- _Work order_
For each statement, decide whether it agrees with the chat about AI and programming below, answering yes or no and quoting the deciding words exactly: (a) the person who speaks "As an AI outsider" sees three practical problems with the application of ML; (b) most people in the industry who know ML are said to be recent graduates; (c) the abstraction offered by platforms such as GAE or AWS is described as costing nothing.

- _Reading text_
I think it was back in the seventies when there was a big AI hype and with it all the lisps appeared. Also I think it was that lisp was the language considered to be used when doing AI.

sveri10:02:46

Anyway, what came was the invention of JS 20 years later and another 20 years later this is how we use it today. Given these experiences I doubt AI will make it this time 😄

not-raspberry11:02:11

As an AI outsider, I see 2 practical problems with application of ML: - it's terrible at explaining "why" (Computer says "NO".) - people in the industry who know ML are mostly recent grads. Humble programmers recognise problems that just need a bunch of ifs/dispatch tables. And what I've seen about total newcomers, they tend to like complexity (it it is "their" complexity).

not-raspberry11:02:00

Plus it introduces another class of vulnerabilities - see noisy images that get recognised as the face of Her Majesty.

qqq11:02:08

@sveri: when you look at all the people that a manager no longer needs because of AWS/GCP, doesn't it appear that programmers are next?

qqq11:02:13

I'm sure at some point, people believed that setting up servers was complicated (all the things you have to configure, how much swap space, how many partiitons, which file system, which packages to isntall, etc ...) -- and AWS has basically reduced it down to "okay, choose one of these 4 standard options"

qqq11:02:00

at one point, we thought: database management is ahrd -- and AWS has changed it down to "do you want mysql, postgresql or auroradb -- how many cores and how much RAM" "okay, wiat a few mins while we boot it up for you"

sveri12:02:54

@qqq First I would like to remember you the problems you self have with GAE. What these tools are good for right now is to get a small prototype up quickly. Then, if you want to stay with GAE or AWS or whatever you need programmers that know the ins and outs of these platforms. So yes, they abstract stuff away, but the abstraction is not free and has a cost in itself. And while we automate a lot of stuff I think the total numbers of developers still is rising and still the demand for programmers is larger than the raw resource, I would say. And yes, there will surely be more automation, because this is what we do, most of the times, but I dont see programs righting programs any time soon.

qqq12:02:39

@sveri: I'm not quite convinced of that, I think 100% of my problems are due to (1) I'm using Clojure and (2) I'm not willing to pay for support. I suspect in the future, most hardcore engineers will be inside GAE/AWS, and many managers, instead of hiring engineers, just pay for support (which would acbually be cheaper).

- _The data_
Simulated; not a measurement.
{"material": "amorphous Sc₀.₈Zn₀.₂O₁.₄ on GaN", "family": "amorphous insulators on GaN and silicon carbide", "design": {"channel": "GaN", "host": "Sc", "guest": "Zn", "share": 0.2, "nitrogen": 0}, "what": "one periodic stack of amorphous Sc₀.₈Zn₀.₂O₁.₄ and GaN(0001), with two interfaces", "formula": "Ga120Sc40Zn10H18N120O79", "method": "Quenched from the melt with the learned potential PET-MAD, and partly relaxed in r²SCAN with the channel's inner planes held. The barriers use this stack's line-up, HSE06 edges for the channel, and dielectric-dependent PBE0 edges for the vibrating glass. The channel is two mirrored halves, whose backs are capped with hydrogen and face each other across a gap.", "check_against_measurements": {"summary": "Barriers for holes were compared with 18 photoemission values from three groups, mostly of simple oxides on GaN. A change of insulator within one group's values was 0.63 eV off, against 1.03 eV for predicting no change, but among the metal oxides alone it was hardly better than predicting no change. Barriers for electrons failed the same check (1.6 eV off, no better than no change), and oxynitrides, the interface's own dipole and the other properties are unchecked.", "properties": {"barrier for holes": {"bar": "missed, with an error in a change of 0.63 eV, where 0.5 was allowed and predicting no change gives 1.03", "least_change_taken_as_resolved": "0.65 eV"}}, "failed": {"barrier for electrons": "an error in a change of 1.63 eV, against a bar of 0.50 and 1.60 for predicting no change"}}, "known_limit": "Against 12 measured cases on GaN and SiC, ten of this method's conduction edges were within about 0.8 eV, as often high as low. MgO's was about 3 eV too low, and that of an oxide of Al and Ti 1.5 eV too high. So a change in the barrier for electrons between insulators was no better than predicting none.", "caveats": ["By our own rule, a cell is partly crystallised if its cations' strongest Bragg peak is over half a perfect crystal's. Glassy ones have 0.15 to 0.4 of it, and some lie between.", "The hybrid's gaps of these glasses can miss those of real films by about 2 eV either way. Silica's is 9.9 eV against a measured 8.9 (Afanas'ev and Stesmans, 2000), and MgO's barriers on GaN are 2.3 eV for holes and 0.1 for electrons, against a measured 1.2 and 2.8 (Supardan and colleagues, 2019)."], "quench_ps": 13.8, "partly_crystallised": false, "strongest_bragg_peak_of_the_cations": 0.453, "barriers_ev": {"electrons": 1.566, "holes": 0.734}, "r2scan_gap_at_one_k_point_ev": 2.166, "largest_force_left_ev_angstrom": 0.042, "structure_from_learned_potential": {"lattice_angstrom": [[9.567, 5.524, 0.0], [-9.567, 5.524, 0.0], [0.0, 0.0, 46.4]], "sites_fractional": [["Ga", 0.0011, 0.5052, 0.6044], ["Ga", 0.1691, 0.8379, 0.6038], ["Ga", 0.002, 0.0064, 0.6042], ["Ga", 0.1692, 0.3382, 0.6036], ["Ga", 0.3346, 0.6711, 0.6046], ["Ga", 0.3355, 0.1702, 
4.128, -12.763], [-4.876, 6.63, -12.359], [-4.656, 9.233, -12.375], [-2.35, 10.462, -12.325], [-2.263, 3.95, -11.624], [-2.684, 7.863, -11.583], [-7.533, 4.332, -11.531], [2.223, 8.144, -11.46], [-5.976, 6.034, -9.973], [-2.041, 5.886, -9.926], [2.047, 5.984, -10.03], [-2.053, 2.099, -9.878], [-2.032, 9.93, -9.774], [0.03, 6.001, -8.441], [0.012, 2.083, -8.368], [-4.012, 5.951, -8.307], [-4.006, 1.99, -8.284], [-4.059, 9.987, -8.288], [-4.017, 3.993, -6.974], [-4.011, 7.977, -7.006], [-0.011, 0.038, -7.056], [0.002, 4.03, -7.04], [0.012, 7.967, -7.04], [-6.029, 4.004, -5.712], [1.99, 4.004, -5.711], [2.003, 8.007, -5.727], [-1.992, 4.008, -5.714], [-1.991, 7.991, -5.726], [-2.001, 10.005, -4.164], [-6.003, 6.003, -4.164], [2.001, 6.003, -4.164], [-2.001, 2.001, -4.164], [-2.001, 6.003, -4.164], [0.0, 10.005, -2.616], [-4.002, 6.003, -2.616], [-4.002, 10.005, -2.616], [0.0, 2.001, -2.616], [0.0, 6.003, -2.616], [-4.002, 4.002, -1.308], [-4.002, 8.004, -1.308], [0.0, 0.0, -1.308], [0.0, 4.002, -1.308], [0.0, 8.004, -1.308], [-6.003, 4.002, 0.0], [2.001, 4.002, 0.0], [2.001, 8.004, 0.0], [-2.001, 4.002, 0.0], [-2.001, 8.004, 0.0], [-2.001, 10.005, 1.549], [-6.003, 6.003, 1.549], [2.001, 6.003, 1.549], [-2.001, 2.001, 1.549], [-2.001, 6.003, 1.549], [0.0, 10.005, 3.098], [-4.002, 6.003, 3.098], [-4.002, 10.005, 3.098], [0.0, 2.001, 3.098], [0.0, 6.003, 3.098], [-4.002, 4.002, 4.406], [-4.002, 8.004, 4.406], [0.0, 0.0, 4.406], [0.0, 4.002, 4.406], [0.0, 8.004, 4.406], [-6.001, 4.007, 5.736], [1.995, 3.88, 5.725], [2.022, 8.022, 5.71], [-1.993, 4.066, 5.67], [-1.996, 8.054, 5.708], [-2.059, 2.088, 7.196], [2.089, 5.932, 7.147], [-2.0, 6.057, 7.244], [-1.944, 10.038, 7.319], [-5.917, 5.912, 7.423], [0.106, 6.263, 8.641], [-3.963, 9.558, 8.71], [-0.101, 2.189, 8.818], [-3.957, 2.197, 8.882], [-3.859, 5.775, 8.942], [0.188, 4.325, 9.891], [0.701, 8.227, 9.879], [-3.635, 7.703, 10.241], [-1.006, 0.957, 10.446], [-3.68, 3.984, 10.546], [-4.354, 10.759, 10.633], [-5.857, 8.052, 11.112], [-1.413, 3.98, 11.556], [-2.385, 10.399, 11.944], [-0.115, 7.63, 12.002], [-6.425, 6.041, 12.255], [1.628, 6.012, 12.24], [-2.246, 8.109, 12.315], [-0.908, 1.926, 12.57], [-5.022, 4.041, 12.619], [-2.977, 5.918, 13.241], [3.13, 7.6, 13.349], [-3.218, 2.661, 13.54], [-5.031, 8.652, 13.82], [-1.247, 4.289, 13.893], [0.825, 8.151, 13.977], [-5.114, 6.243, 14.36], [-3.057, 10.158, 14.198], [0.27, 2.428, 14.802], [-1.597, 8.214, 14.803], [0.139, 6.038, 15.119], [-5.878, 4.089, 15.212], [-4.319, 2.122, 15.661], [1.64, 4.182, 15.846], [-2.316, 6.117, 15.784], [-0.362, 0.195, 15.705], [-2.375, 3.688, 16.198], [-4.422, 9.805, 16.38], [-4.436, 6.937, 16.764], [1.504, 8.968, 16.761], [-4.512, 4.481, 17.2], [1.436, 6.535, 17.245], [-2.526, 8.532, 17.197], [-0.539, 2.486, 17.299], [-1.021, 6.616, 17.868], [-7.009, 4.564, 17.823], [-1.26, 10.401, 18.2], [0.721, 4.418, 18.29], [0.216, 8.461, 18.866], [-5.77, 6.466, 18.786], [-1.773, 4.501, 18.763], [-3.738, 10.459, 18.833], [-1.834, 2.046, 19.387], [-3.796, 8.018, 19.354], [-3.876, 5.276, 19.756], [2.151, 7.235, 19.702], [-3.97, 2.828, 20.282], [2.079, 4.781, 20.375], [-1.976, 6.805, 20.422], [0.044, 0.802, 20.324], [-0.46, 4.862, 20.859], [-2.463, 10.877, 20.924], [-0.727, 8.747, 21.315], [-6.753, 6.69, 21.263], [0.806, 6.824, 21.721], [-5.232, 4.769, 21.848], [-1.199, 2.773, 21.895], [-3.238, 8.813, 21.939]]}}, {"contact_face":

==

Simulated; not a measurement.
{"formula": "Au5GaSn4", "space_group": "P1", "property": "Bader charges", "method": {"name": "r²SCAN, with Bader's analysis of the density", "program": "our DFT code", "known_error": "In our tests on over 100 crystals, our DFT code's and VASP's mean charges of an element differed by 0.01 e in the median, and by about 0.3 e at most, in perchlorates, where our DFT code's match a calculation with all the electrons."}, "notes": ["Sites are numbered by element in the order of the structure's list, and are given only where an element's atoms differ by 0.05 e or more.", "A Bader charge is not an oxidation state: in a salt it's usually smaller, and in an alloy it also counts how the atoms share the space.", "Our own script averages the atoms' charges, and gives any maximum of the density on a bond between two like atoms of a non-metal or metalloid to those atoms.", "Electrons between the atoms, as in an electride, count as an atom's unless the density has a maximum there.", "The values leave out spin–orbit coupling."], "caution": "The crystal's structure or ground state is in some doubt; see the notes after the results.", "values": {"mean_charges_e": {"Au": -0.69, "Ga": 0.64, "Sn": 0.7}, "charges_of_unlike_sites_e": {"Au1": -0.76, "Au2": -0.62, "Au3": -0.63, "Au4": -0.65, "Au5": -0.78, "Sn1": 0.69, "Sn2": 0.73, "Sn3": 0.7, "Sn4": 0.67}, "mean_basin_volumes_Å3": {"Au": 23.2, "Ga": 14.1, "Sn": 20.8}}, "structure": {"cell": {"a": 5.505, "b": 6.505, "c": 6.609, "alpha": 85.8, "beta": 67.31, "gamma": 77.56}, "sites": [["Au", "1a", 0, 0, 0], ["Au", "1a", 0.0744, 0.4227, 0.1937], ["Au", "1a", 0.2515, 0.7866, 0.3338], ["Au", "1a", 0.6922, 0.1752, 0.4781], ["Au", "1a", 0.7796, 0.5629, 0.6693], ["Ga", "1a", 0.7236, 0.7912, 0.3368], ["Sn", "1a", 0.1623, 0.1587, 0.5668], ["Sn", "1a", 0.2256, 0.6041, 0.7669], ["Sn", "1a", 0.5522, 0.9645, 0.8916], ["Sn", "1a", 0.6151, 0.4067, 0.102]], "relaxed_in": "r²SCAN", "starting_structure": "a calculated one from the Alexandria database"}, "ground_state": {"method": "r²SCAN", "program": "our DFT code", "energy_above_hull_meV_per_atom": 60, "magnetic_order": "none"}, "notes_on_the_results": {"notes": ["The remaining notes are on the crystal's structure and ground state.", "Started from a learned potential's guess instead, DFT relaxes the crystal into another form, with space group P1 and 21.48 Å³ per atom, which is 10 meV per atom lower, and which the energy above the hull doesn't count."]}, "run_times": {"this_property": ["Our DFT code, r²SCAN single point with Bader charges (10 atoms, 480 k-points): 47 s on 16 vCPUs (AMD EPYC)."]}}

* * *

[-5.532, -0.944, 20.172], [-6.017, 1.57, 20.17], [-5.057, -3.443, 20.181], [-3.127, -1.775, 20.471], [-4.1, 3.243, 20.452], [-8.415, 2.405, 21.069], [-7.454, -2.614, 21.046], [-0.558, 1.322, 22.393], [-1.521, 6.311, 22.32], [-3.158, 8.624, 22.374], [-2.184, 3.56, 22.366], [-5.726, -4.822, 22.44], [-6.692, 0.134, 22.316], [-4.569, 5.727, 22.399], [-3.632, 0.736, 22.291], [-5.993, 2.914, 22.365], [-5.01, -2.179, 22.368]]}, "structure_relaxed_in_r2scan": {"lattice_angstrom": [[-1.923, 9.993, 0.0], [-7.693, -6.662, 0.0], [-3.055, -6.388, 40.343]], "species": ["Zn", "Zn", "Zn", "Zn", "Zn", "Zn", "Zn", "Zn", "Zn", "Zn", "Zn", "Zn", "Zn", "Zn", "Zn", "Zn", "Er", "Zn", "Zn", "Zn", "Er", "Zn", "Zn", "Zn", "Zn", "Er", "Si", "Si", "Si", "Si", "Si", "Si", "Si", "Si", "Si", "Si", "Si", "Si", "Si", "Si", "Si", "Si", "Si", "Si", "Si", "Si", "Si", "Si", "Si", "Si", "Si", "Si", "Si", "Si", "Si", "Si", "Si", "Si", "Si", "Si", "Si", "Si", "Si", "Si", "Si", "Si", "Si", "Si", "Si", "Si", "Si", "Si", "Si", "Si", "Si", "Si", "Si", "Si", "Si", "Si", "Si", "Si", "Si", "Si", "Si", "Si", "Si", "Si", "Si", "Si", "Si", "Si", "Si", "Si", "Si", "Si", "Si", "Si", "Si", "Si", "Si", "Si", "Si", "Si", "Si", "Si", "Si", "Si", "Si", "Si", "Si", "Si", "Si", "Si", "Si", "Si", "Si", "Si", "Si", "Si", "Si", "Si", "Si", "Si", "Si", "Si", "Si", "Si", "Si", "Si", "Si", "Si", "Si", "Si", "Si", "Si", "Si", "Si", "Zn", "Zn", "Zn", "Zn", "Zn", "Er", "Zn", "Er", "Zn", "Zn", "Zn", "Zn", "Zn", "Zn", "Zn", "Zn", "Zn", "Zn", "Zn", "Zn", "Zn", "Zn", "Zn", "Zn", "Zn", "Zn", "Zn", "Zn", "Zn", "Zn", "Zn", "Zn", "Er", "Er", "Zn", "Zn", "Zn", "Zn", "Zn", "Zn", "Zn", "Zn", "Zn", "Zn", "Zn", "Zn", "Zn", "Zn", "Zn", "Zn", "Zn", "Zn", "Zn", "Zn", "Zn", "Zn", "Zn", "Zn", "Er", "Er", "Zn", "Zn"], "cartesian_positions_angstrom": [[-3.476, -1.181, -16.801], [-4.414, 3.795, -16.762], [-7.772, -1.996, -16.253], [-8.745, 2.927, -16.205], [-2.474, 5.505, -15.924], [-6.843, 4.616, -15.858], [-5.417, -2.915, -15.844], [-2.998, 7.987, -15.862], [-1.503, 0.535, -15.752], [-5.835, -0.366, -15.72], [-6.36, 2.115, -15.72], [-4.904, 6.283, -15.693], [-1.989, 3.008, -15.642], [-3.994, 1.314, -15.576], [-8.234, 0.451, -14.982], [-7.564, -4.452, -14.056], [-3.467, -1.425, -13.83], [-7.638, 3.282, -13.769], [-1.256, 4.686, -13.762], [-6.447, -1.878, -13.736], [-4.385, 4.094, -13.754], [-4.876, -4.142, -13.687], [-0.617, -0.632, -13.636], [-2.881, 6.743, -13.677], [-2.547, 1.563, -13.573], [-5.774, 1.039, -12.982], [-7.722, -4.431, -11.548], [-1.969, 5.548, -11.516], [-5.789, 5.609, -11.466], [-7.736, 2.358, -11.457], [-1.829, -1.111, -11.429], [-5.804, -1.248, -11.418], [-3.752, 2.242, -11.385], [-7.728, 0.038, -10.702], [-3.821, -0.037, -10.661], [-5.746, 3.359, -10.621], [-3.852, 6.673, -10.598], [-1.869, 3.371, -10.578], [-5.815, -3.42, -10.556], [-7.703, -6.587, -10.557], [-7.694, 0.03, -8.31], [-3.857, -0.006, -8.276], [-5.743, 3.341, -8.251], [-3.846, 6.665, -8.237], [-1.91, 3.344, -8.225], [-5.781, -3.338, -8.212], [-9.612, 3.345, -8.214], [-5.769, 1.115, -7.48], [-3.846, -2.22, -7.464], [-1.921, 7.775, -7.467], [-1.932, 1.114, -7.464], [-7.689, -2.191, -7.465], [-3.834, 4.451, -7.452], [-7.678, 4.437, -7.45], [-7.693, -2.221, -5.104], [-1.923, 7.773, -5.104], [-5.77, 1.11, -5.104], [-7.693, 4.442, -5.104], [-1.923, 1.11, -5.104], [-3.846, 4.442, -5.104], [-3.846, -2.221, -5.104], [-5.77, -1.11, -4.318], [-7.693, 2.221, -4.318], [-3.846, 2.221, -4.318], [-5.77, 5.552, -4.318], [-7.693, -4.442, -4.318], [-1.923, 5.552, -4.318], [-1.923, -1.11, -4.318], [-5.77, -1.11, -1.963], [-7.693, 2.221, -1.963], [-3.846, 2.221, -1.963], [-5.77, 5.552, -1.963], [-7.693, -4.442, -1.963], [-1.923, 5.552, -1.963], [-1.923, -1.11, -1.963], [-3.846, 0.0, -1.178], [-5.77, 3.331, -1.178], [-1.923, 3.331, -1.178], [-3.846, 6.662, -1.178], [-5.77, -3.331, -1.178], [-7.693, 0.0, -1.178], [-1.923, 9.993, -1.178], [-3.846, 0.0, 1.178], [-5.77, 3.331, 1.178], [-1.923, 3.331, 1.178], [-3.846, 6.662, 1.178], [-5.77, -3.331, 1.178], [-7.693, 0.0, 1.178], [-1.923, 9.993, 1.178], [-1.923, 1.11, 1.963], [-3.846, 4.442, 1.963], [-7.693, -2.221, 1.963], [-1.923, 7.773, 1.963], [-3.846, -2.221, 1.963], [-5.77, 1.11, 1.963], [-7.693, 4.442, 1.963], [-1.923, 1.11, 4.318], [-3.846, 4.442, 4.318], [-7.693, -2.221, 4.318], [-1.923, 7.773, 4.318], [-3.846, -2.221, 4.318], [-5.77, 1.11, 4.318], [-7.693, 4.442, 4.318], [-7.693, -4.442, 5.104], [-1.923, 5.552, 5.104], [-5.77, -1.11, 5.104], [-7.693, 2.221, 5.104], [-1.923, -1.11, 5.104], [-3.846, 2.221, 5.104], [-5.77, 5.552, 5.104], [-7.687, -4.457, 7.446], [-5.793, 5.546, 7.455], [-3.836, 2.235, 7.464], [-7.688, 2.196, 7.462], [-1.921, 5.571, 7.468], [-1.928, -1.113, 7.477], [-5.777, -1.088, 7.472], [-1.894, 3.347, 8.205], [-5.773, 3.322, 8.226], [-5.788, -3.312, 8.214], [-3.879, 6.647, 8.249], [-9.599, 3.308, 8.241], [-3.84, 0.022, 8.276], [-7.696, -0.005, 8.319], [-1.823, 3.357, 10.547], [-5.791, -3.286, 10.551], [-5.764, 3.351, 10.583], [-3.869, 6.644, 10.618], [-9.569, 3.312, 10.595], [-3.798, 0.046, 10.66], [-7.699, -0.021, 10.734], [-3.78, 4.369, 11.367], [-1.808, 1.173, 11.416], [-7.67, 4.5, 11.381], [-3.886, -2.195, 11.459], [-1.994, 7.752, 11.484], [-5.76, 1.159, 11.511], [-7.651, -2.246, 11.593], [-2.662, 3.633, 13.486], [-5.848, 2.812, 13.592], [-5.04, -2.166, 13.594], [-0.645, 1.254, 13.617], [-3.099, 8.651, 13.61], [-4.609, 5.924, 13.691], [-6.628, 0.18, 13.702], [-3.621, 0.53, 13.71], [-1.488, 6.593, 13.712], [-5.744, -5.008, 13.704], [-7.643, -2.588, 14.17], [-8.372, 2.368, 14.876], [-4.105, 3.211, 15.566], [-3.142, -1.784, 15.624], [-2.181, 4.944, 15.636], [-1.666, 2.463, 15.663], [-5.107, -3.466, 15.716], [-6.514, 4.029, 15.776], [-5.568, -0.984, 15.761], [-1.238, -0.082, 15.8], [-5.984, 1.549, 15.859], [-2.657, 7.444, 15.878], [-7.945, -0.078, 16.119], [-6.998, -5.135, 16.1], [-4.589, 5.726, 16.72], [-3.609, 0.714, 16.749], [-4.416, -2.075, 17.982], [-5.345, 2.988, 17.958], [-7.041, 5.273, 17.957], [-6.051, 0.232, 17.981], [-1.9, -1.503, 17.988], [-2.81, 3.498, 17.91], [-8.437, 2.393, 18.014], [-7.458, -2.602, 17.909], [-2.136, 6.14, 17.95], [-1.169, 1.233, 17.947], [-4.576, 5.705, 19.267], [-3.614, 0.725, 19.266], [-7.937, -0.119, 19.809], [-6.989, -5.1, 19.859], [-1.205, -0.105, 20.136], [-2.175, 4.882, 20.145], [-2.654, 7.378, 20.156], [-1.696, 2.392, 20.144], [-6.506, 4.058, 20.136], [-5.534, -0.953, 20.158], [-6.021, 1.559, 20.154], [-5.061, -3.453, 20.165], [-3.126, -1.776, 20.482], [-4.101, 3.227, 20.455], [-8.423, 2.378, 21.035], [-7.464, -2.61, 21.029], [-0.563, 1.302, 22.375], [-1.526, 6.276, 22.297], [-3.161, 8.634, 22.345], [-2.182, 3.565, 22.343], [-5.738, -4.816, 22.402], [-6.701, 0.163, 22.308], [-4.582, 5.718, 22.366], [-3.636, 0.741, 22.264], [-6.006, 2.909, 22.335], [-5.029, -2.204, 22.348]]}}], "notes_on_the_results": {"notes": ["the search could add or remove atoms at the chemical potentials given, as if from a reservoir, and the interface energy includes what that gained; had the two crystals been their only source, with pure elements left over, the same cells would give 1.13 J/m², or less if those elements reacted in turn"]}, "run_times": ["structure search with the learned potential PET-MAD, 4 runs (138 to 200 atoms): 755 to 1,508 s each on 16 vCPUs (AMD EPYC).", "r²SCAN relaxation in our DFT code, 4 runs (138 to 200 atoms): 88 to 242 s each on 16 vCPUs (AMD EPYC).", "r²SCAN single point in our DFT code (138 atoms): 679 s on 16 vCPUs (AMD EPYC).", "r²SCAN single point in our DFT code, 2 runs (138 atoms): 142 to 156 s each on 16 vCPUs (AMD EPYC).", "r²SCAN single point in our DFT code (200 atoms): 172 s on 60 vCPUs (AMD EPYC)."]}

- _Answer below_
(a) No: "I see 2 practical problems with application of ML"
(b) Yes: "people in the industry who know ML are mostly recent grads"
(c) No: "the abstraction is not free and has a cost in itself"